- **Task statement**
List every hyphenated word in the text on beach, men's and denim collections, in order of appearance.

Recently, our beach and summer collections have seen a fantastic response, including a focus on a specialized beach theme, which incorporates product categories from third-party brands such as swimsuits and accessories.
We are equally pleased with the strong growth in our men's business, and look forward to continued momentum as we expand our presence as Patrick Ervell's first collection hits stores this summer. We are working to leverage the strength into other categories where we see potential synergies with our core businesses.
For example, we recently partnered with LA-based trade denim to create an exclusive capsule for our stores featuring unique washes and fits all selected for their vintage LA-inspired aesthetic. We are very excited about this collection with pieces that fit great and, importantly, are designed and made right in LA.
This partnership has received great consumer response thus far and has also been featured in Women's Wear Daily. Similar to denim and beachwear, we will continue to look for additional opportunities to expand the brand into areas that make sense for both the Vince customer and for our company.
As our product continues to resonate, we have ramped up our marketing efforts, focusing on elevating customer engagement as well as capturing new customer. We've been working to drive customers to stores through geolocation-targeted marketing in key markets with great success.
In addition, we are using digital channels to target both new and existing customers and drive them to stores and partner locations. Our Creative Director, Caroline Belhumeur, was recently profiled in a Day in the Life piece on lifestyle site too.

- **Provided records**
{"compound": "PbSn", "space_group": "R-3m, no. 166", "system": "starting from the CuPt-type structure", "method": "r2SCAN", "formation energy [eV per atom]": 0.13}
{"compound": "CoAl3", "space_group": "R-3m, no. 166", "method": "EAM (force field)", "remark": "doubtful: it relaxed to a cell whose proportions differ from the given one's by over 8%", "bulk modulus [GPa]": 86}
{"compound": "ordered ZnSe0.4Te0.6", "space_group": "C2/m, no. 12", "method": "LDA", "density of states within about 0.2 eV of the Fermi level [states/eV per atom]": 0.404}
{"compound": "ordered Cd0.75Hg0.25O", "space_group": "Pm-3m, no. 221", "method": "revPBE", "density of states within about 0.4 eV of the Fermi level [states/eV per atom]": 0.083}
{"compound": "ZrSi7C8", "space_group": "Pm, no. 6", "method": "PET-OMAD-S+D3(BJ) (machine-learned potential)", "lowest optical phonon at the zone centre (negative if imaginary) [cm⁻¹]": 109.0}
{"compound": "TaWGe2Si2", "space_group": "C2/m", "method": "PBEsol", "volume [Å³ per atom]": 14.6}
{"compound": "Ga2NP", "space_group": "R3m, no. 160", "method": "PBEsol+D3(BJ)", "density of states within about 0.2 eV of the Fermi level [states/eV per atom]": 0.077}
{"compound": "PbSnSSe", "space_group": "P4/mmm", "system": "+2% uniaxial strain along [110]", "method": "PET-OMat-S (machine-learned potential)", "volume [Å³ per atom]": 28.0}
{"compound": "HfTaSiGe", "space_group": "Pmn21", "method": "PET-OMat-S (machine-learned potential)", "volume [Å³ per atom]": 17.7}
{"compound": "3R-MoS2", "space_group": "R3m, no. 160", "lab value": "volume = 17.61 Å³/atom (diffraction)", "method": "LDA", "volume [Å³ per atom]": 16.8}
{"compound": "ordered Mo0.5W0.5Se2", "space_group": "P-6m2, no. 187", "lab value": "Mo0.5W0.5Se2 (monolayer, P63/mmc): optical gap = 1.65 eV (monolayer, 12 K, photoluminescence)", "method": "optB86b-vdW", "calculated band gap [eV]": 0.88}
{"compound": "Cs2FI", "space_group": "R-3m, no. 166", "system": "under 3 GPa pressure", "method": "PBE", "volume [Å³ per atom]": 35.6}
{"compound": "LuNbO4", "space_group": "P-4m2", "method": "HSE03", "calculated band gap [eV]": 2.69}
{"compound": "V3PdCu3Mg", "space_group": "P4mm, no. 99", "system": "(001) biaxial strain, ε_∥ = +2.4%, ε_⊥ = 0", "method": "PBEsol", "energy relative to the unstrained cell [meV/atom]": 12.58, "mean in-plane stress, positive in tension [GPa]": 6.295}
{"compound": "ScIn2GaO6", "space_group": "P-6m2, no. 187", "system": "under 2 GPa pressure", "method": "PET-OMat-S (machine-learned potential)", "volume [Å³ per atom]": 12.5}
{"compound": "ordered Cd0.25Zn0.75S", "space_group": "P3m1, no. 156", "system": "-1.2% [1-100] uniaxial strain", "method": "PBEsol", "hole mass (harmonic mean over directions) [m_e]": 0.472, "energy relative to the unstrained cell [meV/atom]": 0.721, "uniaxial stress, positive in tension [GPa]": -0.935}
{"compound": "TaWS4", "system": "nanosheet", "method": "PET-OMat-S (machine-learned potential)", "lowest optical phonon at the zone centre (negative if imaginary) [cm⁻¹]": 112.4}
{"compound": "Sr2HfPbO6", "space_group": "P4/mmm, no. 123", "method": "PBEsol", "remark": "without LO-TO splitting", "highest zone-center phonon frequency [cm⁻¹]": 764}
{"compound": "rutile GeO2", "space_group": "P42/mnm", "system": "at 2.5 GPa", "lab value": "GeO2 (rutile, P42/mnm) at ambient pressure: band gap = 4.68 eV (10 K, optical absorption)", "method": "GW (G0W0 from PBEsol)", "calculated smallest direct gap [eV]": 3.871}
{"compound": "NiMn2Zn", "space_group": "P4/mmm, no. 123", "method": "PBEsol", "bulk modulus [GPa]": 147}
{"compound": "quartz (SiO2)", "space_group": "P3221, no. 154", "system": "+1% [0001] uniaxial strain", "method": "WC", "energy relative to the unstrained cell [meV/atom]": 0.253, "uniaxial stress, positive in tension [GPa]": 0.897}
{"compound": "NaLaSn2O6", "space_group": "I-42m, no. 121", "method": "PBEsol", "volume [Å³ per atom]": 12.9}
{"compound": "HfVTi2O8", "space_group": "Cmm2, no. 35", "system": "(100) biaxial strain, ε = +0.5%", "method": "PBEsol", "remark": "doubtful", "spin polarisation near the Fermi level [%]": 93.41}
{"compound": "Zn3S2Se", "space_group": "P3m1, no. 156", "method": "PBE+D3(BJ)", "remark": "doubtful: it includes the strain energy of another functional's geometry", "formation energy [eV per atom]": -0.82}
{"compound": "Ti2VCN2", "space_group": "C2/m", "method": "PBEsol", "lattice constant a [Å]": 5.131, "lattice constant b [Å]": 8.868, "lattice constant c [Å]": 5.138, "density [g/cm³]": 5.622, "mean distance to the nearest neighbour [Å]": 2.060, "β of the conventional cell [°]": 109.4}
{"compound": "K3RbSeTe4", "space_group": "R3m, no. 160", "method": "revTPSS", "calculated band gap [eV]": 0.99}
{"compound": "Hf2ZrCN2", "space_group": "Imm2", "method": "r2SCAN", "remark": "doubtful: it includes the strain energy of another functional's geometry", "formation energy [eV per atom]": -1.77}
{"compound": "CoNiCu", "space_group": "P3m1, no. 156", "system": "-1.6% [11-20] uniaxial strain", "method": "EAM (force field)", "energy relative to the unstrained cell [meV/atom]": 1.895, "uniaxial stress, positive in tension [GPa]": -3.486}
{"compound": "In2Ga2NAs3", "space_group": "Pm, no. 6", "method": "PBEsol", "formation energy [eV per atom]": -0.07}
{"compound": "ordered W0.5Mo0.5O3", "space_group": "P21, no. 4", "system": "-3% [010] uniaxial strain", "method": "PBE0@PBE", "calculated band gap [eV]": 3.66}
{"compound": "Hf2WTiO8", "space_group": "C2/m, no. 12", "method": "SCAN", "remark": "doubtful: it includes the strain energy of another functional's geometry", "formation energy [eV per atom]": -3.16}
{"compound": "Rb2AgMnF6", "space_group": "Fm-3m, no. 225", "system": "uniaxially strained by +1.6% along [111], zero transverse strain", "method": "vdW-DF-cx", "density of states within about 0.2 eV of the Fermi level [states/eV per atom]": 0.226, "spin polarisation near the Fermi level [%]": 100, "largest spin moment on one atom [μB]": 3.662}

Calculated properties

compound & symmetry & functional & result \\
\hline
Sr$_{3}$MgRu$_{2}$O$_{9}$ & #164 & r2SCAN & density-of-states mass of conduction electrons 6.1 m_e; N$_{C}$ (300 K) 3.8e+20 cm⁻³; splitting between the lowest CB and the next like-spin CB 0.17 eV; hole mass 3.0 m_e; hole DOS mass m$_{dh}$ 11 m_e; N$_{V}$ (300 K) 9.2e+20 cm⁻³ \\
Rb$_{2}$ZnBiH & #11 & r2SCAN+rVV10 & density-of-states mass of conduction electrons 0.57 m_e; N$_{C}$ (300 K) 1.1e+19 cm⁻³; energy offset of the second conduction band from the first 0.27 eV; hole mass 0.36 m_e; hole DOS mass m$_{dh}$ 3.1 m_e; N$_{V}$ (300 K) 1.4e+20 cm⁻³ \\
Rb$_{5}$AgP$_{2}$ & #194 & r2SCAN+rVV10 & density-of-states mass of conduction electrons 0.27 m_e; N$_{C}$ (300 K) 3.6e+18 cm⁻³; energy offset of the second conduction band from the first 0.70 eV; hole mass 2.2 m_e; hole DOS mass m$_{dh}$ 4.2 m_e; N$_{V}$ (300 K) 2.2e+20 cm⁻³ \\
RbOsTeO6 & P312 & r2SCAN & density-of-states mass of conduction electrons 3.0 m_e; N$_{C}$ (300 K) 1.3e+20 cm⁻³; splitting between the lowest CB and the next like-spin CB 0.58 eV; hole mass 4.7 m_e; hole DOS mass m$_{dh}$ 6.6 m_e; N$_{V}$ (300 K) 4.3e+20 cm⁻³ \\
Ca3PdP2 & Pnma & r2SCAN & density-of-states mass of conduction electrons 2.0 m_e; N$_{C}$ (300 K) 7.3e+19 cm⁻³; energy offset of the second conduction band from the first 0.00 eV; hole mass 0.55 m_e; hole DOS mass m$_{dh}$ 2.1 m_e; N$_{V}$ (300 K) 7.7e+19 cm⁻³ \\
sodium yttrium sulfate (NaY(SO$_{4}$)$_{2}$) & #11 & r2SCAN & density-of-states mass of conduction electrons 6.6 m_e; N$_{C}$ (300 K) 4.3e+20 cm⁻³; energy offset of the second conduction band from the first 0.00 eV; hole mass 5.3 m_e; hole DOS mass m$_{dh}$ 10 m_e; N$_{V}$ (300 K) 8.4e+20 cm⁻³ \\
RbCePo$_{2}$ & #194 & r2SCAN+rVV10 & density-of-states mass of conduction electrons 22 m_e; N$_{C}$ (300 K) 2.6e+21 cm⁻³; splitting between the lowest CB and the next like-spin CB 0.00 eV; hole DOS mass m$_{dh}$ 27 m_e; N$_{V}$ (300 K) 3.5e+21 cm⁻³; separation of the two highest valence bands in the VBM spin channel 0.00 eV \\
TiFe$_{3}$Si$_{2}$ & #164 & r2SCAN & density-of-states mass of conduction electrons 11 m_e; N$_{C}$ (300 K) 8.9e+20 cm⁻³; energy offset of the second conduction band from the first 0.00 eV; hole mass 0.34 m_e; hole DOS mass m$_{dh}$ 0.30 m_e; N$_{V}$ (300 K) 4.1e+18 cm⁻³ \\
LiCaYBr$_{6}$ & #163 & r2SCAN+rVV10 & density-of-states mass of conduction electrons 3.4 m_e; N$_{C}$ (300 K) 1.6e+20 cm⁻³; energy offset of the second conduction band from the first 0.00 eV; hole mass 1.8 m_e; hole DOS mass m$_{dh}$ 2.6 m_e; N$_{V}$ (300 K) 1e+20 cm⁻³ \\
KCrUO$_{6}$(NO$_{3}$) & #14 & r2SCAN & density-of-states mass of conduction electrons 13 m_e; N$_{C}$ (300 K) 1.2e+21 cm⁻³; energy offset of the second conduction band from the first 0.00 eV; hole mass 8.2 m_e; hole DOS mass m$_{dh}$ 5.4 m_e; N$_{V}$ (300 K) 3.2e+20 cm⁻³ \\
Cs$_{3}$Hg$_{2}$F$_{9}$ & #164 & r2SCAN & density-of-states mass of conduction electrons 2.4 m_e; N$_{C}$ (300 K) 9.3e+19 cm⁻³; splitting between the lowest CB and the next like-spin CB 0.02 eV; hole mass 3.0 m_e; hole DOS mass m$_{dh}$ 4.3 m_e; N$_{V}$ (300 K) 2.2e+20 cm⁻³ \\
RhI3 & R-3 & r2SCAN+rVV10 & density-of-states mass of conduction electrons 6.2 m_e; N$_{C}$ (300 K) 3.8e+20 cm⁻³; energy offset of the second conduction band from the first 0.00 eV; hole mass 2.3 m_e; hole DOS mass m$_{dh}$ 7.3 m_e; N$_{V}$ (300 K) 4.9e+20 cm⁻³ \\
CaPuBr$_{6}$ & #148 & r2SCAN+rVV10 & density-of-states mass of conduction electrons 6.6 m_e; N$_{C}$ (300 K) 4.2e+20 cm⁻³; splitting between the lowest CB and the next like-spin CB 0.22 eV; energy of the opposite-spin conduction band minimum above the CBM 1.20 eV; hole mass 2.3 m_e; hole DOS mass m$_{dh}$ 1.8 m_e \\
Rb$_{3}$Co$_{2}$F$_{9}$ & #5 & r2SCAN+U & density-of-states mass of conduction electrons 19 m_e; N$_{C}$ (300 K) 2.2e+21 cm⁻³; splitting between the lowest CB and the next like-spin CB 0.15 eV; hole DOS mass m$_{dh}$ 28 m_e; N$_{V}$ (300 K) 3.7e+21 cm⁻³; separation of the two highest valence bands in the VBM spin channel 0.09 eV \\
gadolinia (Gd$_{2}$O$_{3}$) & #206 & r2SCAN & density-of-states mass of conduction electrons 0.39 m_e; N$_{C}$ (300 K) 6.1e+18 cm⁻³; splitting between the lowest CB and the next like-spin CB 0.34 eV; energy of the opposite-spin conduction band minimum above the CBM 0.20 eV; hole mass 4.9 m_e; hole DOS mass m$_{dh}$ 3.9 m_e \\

- **Solution for this exercise**
third-party, LA-based, LA-inspired, geolocation-targeted